Sentimental Longing. Teardrops and Heartache. Beautiful
06/14/2003
(5 out of 5 stars)
"A review from othermusic.comI can't quite pin down why I find the new record by sometime Pulp guitarist Richard Hawley so utterly compelling. But I've narrowed it down to a short list, and competing for the top spots are the following: teenage anglophilia resulting in a lifelong dedication to the Smiths; a vaguely unhealthy predilection towards British films of the fifties and sixties; and perhaps, most likely, Hawley's beautiful voice and prodigious talent for creating spare, seductive pop songs. Hawley's velvety croon, somewhere between Roy Orbison and Ricky Nelson by way of Scott Walker, meanders through an album filled with echoey fables of lost love, tough good-byes and rolling fog. You can almost see Tom Courtenay watching Julie Christy leave him on the midnight train, or disillusioned teddy boys kicking a can outside of a suburban dance hall. Departing from the blazing crescendos of his recent guitar work on Pulp's "We Love Life", Hawley instead constrains his palate. Chimes, bells, and shuffling drums support a reverb-drenched vocabulary of staccato melodies, jangly dancehall lullabies, and steel guitar moans. Talk about exit music for a film, with their melancholy narratives and eerie atmospheres, Hawley's songs could just as easily be soundtracks to the films of David Lynch (think "Blue Velvet") or even Kenneth Anger. Hawley is more sincere than fellow Brit-Popers (like Blur and Oasis) who digress into their own Britishness.
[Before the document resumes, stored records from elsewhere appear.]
Learned estimates of DFT results for known or invented materials:

## ZnTe/CdS0.5Te0.5 on Zn0.375Cd0.625Se(001)
ML-HSE06+SOC results
remark: this method failed a lab check
CBO (CdS₀.₅Te₀.₅ − ZnTe): -1.17 eV

## Si0.53125Ge0.46875/In0.4375Ga0.5625P on InP(001)
ML-HSE06+SOC results
remark: this method failed a lab check
CBO (In₀.₄₃₇₅Ga₀.₅₆₂₅P − Si₀.₅₃₁₂₅Ge₀.₄₆₈₇₅): 0.47 eV

## Ga₀.₁₈₇₅In₀.₈₁₂₅As/In₀.₃₇₅Ga₀.₆₂₅As₀.₀₆₂₅P₀.₉₃₇₅ heterojunction grown on Zn₀.₂₅Cd₀.₇₅Se(001)
ML-HSE06+SOC results
remark: this method failed a lab check
CBO (In₀.₃₇₅Ga₀.₆₂₅As₀.₀₆₂₅P₀.₉₃₇₅ − In₀.₈₁₂₅Ga₀.₁₈₇₅As): 0.58 eV

## Mg₀.₆₂₅Zn₀.₃₇₅S/Al₀.₉₃₇₅In₀.₀₆₂₅As heterojunction grown on GaSb(110)
ML-HSE06+SOC results
remark: this method failed a lab check
CBO (In₀.₀₆₂₅Al₀.₉₃₇₅As − Zn₀.₃₇₅Mg₀.₆₂₅S): 0.12 eV

## CdS0.125Se0.875/Hg0.125Cd0.875S on ZnTe(001)
ML-HSE06+SOC results
remark: this method failed a lab check
CBO (Hg₀.₁₂₅Cd₀.₈₇₅S − CdS₀.₁₂₅Se₀.₈₇₅): -0.04 eV

## GaAs0.3125P0.6875/In0.25Al0.75As0.5625P0.4375 on In0.6875Al0.3125P(001)
ML-HSE06+SOC results
remark: this method failed a lab check
CBO (In₀.₂₅Al₀.₇₅As₀.₅₆₂₅P₀.₄₃₇₅ − GaAs₀.₃₁₂₅P₀.₆₈₇₅): 0.06 eV

## GaAs/GaP heterojunction grown on In₀.₁₈₇₅Ga₀.₈₁₂₅P(110)
ML-HSE06+SOC results
remark: this method failed a lab check
CBO (GaP − GaAs): 0.16 eV

## MgTe₀.₅₆₂₅S₀.₄₃₇₅/In₀.₂₅Ga₀.₇₅As₀.₅₆₂₅Sb₀.₄₃₇₅ heterojunction grown on In₀.₈₇₅Al₀.₁₂₅As(001)
ML-HSE06+SOC results
remark: this method failed a lab check
CBO (In₀.₂₅Ga₀.₇₅As₀.₅₆₂₅Sb₀.₄₃₇₅ − MgS₀.₄₃₇₅Te₀.₅₆₂₅): -1.10 eV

Learned estimates of DFT results (not first-principles results)

We ran ML-r2SCAN+rVV10 on the RuAl(110)–TiC(001) (rock salt type) interface (remark: this method failed a lab check) and found that its ideal work of separation (W<sub>sep</sub>) is 3.29 J/m^2.
When the Al<sub>3</sub>Sc(111)–SnO2-terminated BaSnO<sub>3</sub>(001) (cubic perovskite type) interface is calculated with ML-r2SCAN+rVV10 (remark: this method failed a lab check), the ideal work of separation (W<sub>sep</sub>) is 2.12 J/m^2.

# Values estimated by a neural network for materials that may not exist

When Hf2Zr2GaSb (#107) is calculated with ML-r2SCAN, the V/N is 21.1 Å3/atom. When NaAlSiO4 (#11) is calculated with ML-r2SCAN, the V/N is 11.2 Å3/atom. We ran ML-r2SCAN on SrNiZn3 (#221) and found that its V/N is 19.7 Å3/atom. We ran ML-r²SCAN+rVV10 on Li3Lu3Br4Cl8 (#25) and found that its V/N is 26.8 Å3/atom. When Co3Pd (#47) is calculated with ML-r2SCAN, the V/N is 12.0 Å3/atom. We ran ML-r2SCAN on Sr3Pt2Ga3 (#63) and found that its V/N is 25.0 Å3/atom. When C6H2O2N4Se9S2 (#5) is calculated with ML-HSE06+D3, the V/N is 19.2 Å3/atom. We ran ML-r²SCAN+rVV10 on KLi2Br3 (#59) and found that its V/N is 26.2 Å3/atom.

Q: What does ML-r2SCAN give for LuMg₄Mn₂S₁₈Sc₂Tl₃Zn₆ (space group P2/m)?
A: The energy advantage of parallel spin alignment over the best alternative arrangement is -106 meV per magnetic atom.

Task: estimate the ML-r2SCAN result for LuRhGe (space group Pnma).
Answer: lateral contraction ratio ν 0.296

Task: estimate the ML-r2SCAN result for ZrRh (space group Pm-3m).
Answer: interband part of Im ε(ω) at a photon energy of 1.25 eV 13.7

Task: estimate the ML-r2SCAN result for B₂Fe₉Si₄ (space group I-42m).
Answer: transport spin polarization Pt 52 %

Q: What does ML-r2SCAN+rVV10 give for RbCdBr3 (space group Pnma)?
A: The highest Γ-point LO phonon wavenumber is 181 cm^-1.

Task: estimate the ML-r2SCAN result for AsRh₄Te₈Zr₂ (space group P312).
Answer: interband part of Im ε(ω) at a photon energy of 0.75 eV 20.4

Q: What does ML-r2SCAN+rVV10 give for glassy Si₁₈.₄Zr₇.₈P₆.₁O₆₇.₇ (remark: a learned potential made the glass)?
A: The bond length (mean) is 1.741 Å.

Task: estimate the ML-r2SCAN shifted to the HSE06 gap+SOC result for CsPbSbBr6 (space group P312).
Answer: maximum theoretical PV efficiency for a 0.5-micrometer-thick absorber (direct absorption only) 3.1 %

Q: What does ML-r2SCAN give for Ga₆InZn₅ (space group C2/m)?
A: The density of states at the Fermi energy is 0.302 per eV per atom.

Task: estimate the ML-r2SCAN+U+rVV10 shifted to the HSE06 gap result for F₅Mn (space group P2₁).
Answer: double refraction at long wavelengths 0.259

Task: estimate the ML-r2SCAN result for Pd5ZnAl6 (space group Cmmm).
Answer: N(EF) 0.232 per eV per atom

Task: estimate the ML-r2SCAN result for AsMnRu₂ (space group Fm-3m).
Answer: interband part of Im ε(ω) at a photon energy of 0.5 eV 28.3

Task: estimate the ML-r2SCAN+rVV10 and r2SCAN result for Na2MgHf2S6 (space group C2/m).
Answer: hole polaron coupling constant (Froehlich alpha) 2.17

Q: What does ML-r2SCAN+rVV10 give for NiAl(110) on TiAl-ended Ti3AlN(111) (antiperovskite structure) (remark: this method failed a lab check)?
A: The equilibrium wetting angle θeq is 17 deg.

Q: What does ML-r2SCAN give for Ge₂ORaSc₂ (space group P4/mmm)?
A: The cohesive energy per atom with spin-orbit coupling (SOC) is 4.88 eV per atom.

Task: estimate the ML-r2SCAN result for PdTa₂Ti (space group P4mm).
Answer: opaque-surface solar absorptance α_sol 35.8 %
| formula | space group | theory | shear elastic modulus [GPa] |
|---|---|---|---|
| Au3SnMg2 | P2_1/m | ML-r²SCAN | 23.4 |
| NiCu3O4 | Cmmm | ML-r²SCAN | 51 |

Estimates, from a fitted model

# ML-estimated low-frequency dielectric constant; ML-estimated volume per atom [Å³ per atom]
BiNbCu0.007Co0.0001Ni0.0059S4.022 is 46.9 22.7
Br1 Fe4 O22 P5 Si2 is 8.6 12.39
Al1 S1 (P63/mmc) is 8.6 21.1
CsCaPO4 is 8.8 15.75
NaSCO is 6.4 16.85
NaYNb2O7 is 32.3 12.75
Sr3CeHo6Ta6O29 is 22.0 13.27
Cd1 O3 Zr1 is 19.8 12.91
Ba3 Ca2 S15 Ta4 is 35.3 23.7
Na2CdSe2O6 is 8.3 14.33
Er9TaZn6O22 is 13.7 13.12
Li0.3Na0.7GeBiO4 is 18.2 14.11
Cl2 O5 (P21/c) is 5.4 15.82
Nd1 Se6 Ta1 Ti1 is 38.2 23.8
BaCa(WO4)2 is 10.3 14.47
PbTi0.46Hf0.54O3 is 350 13.50
CaBrCl is 6.6 30.0
Sr0.2Pb2.8O4 is 24.7 17.63
Ba2 In1 Nd1 O5 is 19.4 17.56
H2 O6 S1 Si1 is 5.6 9.83
GeS0.94O0.06 is 18.9 20.9
Mg0.73Be0.27O is 9.6 8.78
BaSnGeO5 is 12.2 14.57
Cu2 In2 S5 (Pna21) is 12.2 20.9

The songs on "Late Night Final" emit a sparklingly evocative Anglo sensibility mixed with obvious reverence for American music of the fifties and sixties, all the while conjuring up a completely original album worthy of re- igniting various and sundry unhealthy obsessions. [MC]"
This is 6stars!
Mur29 | Finland | 04/05/2006
(5 out of 5 stars)
"I think it isn't possible to make better this kind of pop-record.
Brilliant melodies, fine guitars etc., warm voice."